The problem. Extract all of the data and reproduce it precisely.

*** Opening of Information provided ***

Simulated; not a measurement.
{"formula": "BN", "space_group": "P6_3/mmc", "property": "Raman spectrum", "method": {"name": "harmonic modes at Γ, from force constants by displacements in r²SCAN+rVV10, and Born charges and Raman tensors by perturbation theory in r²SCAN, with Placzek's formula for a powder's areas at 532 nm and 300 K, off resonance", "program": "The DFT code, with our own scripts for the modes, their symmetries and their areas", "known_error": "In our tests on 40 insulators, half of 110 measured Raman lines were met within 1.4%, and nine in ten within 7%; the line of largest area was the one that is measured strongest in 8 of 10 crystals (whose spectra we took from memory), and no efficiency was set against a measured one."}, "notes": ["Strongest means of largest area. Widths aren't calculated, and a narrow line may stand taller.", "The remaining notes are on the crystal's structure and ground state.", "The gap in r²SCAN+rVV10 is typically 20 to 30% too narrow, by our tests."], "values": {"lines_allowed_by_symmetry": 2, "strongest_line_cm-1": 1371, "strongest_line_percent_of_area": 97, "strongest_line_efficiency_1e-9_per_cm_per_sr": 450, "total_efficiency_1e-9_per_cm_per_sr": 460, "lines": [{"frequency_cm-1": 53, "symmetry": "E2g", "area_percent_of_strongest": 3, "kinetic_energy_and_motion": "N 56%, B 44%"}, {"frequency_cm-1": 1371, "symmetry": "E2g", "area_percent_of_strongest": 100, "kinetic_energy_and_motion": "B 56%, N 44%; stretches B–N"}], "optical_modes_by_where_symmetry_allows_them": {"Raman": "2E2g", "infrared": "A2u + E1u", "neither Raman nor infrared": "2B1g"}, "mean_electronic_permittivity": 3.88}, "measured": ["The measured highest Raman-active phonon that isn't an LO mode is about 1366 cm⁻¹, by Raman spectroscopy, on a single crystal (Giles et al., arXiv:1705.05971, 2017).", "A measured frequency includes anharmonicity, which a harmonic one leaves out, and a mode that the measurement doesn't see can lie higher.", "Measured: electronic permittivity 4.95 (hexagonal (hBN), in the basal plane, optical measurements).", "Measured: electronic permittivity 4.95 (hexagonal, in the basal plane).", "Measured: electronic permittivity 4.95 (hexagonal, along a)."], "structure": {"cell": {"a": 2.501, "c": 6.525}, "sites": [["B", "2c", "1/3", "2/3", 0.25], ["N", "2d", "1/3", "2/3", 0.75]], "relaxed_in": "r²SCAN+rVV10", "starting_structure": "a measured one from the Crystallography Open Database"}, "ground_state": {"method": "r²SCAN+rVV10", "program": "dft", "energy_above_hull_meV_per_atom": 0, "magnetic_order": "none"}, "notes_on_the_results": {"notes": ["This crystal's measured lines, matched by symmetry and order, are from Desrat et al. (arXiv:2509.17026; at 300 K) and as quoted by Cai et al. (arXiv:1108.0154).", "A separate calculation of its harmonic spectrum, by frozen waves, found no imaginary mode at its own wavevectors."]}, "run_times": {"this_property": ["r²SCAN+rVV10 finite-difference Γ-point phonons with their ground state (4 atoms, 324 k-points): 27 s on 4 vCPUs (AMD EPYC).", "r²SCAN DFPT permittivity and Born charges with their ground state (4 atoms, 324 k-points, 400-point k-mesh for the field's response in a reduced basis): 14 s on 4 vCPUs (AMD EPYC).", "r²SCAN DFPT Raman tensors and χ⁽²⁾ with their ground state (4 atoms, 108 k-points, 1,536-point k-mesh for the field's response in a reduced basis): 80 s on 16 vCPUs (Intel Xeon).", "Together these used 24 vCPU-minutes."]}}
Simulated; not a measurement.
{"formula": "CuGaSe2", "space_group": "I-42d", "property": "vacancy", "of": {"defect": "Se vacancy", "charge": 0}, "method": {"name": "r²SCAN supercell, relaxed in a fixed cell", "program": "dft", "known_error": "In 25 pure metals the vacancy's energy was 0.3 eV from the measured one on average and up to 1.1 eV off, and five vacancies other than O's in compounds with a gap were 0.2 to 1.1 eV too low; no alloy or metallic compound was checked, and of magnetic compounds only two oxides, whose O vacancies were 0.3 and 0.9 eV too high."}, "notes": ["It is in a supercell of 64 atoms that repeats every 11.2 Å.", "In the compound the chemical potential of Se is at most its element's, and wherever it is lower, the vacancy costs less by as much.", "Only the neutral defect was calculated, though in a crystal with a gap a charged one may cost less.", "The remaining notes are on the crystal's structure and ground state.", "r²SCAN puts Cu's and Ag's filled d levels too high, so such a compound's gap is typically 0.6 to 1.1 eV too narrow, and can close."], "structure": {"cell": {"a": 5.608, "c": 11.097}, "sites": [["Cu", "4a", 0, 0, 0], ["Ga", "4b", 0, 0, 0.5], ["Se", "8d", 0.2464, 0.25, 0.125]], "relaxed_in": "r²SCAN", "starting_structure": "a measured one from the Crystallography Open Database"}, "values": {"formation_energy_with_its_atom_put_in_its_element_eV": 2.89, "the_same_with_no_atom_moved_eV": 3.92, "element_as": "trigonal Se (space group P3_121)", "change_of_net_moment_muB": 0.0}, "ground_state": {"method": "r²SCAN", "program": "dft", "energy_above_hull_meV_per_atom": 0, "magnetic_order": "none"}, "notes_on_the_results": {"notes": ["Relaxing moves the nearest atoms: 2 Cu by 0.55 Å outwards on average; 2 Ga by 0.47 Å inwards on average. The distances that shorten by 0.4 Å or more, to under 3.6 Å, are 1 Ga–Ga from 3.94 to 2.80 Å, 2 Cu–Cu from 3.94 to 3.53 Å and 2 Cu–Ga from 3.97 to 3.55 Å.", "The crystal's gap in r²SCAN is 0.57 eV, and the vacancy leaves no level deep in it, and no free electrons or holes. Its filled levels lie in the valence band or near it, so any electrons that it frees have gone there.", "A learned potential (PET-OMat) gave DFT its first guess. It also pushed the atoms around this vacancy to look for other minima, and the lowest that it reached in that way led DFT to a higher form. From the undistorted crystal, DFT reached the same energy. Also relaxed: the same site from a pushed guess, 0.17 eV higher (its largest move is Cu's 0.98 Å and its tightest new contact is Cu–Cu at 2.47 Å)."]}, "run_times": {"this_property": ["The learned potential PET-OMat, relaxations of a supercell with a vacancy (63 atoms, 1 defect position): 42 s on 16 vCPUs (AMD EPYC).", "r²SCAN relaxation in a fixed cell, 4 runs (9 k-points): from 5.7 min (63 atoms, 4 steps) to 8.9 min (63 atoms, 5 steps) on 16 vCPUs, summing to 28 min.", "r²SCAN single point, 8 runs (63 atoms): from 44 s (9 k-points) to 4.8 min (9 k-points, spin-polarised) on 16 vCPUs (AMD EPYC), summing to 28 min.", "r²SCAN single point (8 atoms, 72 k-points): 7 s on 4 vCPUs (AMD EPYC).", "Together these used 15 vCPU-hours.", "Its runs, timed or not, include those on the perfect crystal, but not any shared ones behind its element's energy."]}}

*** Close of Information provided ***

Output for this task.
Simulated; not a measurement.
{"formula": "BN", "space_group": "P6_3/mmc", "property": "Raman spectrum", "method": {"name": "harmonic modes at Γ, from force constants by displacements in r²SCAN+rVV10, and Born charges and Raman tensors by perturbation theory in r²SCAN, with Placzek's formula for a powder's areas at 532 nm and 300 K, off resonance", "program": "The DFT code, with our own scripts for the modes, their symmetries and their areas", "known_error": "In our tests on 40 insulators, half of 110 measured Raman lines were met within 1.4%, and nine in ten within 7%; the line of largest area was the one that is measured strongest in 8 of 10 crystals (whose spectra we took from memory), and no efficiency was set against a measured one."}, "notes": ["Strongest means of largest area. Widths aren't calculated, and a narrow line may stand taller.", "The remaining notes are on the crystal's structure and ground state.", "The gap in r²SCAN+rVV10 is typically 20 to 30% too narrow, by our tests."], "values": {"lines_allowed_by_symmetry": 2, "strongest_line_cm-1": 1371, "strongest_line_percent_of_area": 97, "strongest_line_efficiency_1e-9_per_cm_per_sr": 450, "total_efficiency_1e-9_per_cm_per_sr": 460, "lines": [{"frequency_cm-1": 53, "symmetry": "E2g", "area_percent_of_strongest": 3, "kinetic_energy_and_motion": "N 56%, B 44%"}, {"frequency_cm-1": 1371, "symmetry": "E2g", "area_percent_of_strongest": 100, "kinetic_energy_and_motion": "B 56%, N 44%; stretches B–N"}], "optical_modes_by_where_symmetry_allows_them": {"Raman": "2E2g", "infrared": "A2u + E1u", "neither Raman nor infrared": "2B1g"}, "mean_electronic_permittivity": 3.88}, "measured": ["The measured highest Raman-active phonon that isn't an LO mode is about 1366 cm⁻¹, by Raman spectroscopy, on a single crystal (Giles et al., arXiv:1705.05971, 2017).", "A measured frequency includes anharmonicity, which a harmonic one leaves out, and a mode that the measurement doesn't see can lie higher.", "Measured: electronic permittivity 4.95 (hexagonal (hBN), in the basal plane, optical measurements).", "Measured: electronic permittivity 4.95 (hexagonal, in the basal plane).", "Measured: electronic permittivity 4.95 (hexagonal, along a)."], "structure": {"cell": {"a": 2.501, "c": 6.525}, "sites": [["B", "2c", "1/3", "2/3", 0.25], ["N", "2d", "1/3", "2/3", 0.75]], "relaxed_in": "r²SCAN+rVV10", "starting_structure": "a measured one from the Crystallography Open Database"}, "ground_state": {"method": "r²SCAN+rVV10", "program": "dft", "energy_above_hull_meV_per_atom": 0, "magnetic_order": "none"}, "notes_on_the_results": {"notes": ["This crystal's measured lines, matched by symmetry and order, are from Desrat et al. (arXiv:2509.17026; at 300 K) and as quoted by Cai et al. (arXiv:1108.0154).", "A separate calculation of its harmonic spectrum, by frozen waves, found no imaginary mode at its own wavevectors."]}, "run_times": {"this_property": ["r²SCAN+rVV10 finite-difference Γ-point phonons with their ground state (4 atoms, 324 k-points): 27 s on 4 vCPUs (AMD EPYC).", "r²SCAN DFPT permittivity and Born charges with their ground state (4 atoms, 324 k-points, 400-point k-mesh for the field's response in a reduced basis): 14 s on 4 vCPUs (AMD EPYC).", "r²SCAN DFPT Raman tensors and χ⁽²⁾ with their ground state (4 atoms, 108 k-points, 1,536-point k-mesh for the field's response in a reduced basis): 80 s on 16 vCPUs (Intel Xeon).", "Together these used 24 vCPU-minutes."]}}
Simulated; not a measurement.
{"formula": "CuGaSe2", "space_group": "I-42d", "property": "vacancy", "of": {"defect": "Se vacancy", "charge": 0}, "method": {"name": "r²SCAN supercell, relaxed in a fixed cell", "program": "dft", "known_error": "In 25 pure metals the vacancy's energy was 0.3 eV from the measured one on average and up to 1.1 eV off, and five vacancies other than O's in compounds with a gap were 0.2 to 1.1 eV too low; no alloy or metallic compound was checked, and of magnetic compounds only two oxides, whose O vacancies were 0.3 and 0.9 eV too high."}, "notes": ["It is in a supercell of 64 atoms that repeats every 11.2 Å.", "In the compound the chemical potential of Se is at most its element's, and wherever it is lower, the vacancy costs less by as much.", "Only the neutral defect was calculated, though in a crystal with a gap a charged one may cost less.", "The remaining notes are on the crystal's structure and ground state.", "r²SCAN puts Cu's and Ag's filled d levels too high, so such a compound's gap is typically 0.6 to 1.1 eV too narrow, and can close."], "structure": {"cell": {"a": 5.608, "c": 11.097}, "sites": [["Cu", "4a", 0, 0, 0], ["Ga", "4b", 0, 0, 0.5], ["Se", "8d", 0.2464, 0.25, 0.125]], "relaxed_in": "r²SCAN", "starting_structure": "a measured one from the Crystallography Open Database"}, "values": {"formation_energy_with_its_atom_put_in_its_element_eV": 2.89, "the_same_with_no_atom_moved_eV": 3.92, "element_as": "trigonal Se (space group P3_121)", "change_of_net_moment_muB": 0.0}, "ground_state": {"method": "r²SCAN", "program": "dft", "energy_above_hull_meV_per_atom": 0, "magnetic_order": "none"}, "notes_on_the_results": {"notes": ["Relaxing moves the nearest atoms: 2 Cu by 0.55 Å outwards on average; 2 Ga by 0.47 Å inwards on average. The distances that shorten by 0.4 Å or more, to under 3.6 Å, are 1 Ga–Ga from 3.94 to 2.80 Å, 2 Cu–Cu from 3.94 to 3.53 Å and 2 Cu–Ga from 3.97 to 3.55 Å.", "The crystal's gap in r²SCAN is 0.57 eV, and the vacancy leaves no level deep in it, and no free electrons or holes. Its filled levels lie in the valence band or near it, so any electrons that it frees have gone there.", "A learned potential (PET-OMat) gave DFT its first guess. It also pushed the atoms around this vacancy to look for other minima, and the lowest that it reached in that way led DFT to a higher form. From the undistorted crystal, DFT reached the same energy. Also relaxed: the same site from a pushed guess, 0.17 eV higher (its largest move is Cu's 0.98 Å and its tightest new contact is Cu–Cu at 2.47 Å)."]}, "run_times": {"this_property": ["The learned potential PET-OMat, relaxations of a supercell with a vacancy (63 atoms, 1 defect position): 42 s on 16 vCPUs (AMD EPYC).", "r²SCAN relaxation in a fixed cell, 4 runs (9 k-points): from 5.7 min (63 atoms, 4 steps) to 8.9 min (63 atoms, 5 steps) on 16 vCPUs, summing to 28 min.", "r²SCAN single point, 8 runs (63 atoms): from 44 s (9 k-points) to 4.8 min (9 k-points, spin-polarised) on 16 vCPUs (AMD EPYC), summing to 28 min.", "r²SCAN single point (8 atoms, 72 k-points): 7 s on 4 vCPUs (AMD EPYC).", "Together these used 15 vCPU-hours.", "Its runs, timed or not, include those on the perfect crystal, but not any shared ones behind its element's energy."]}}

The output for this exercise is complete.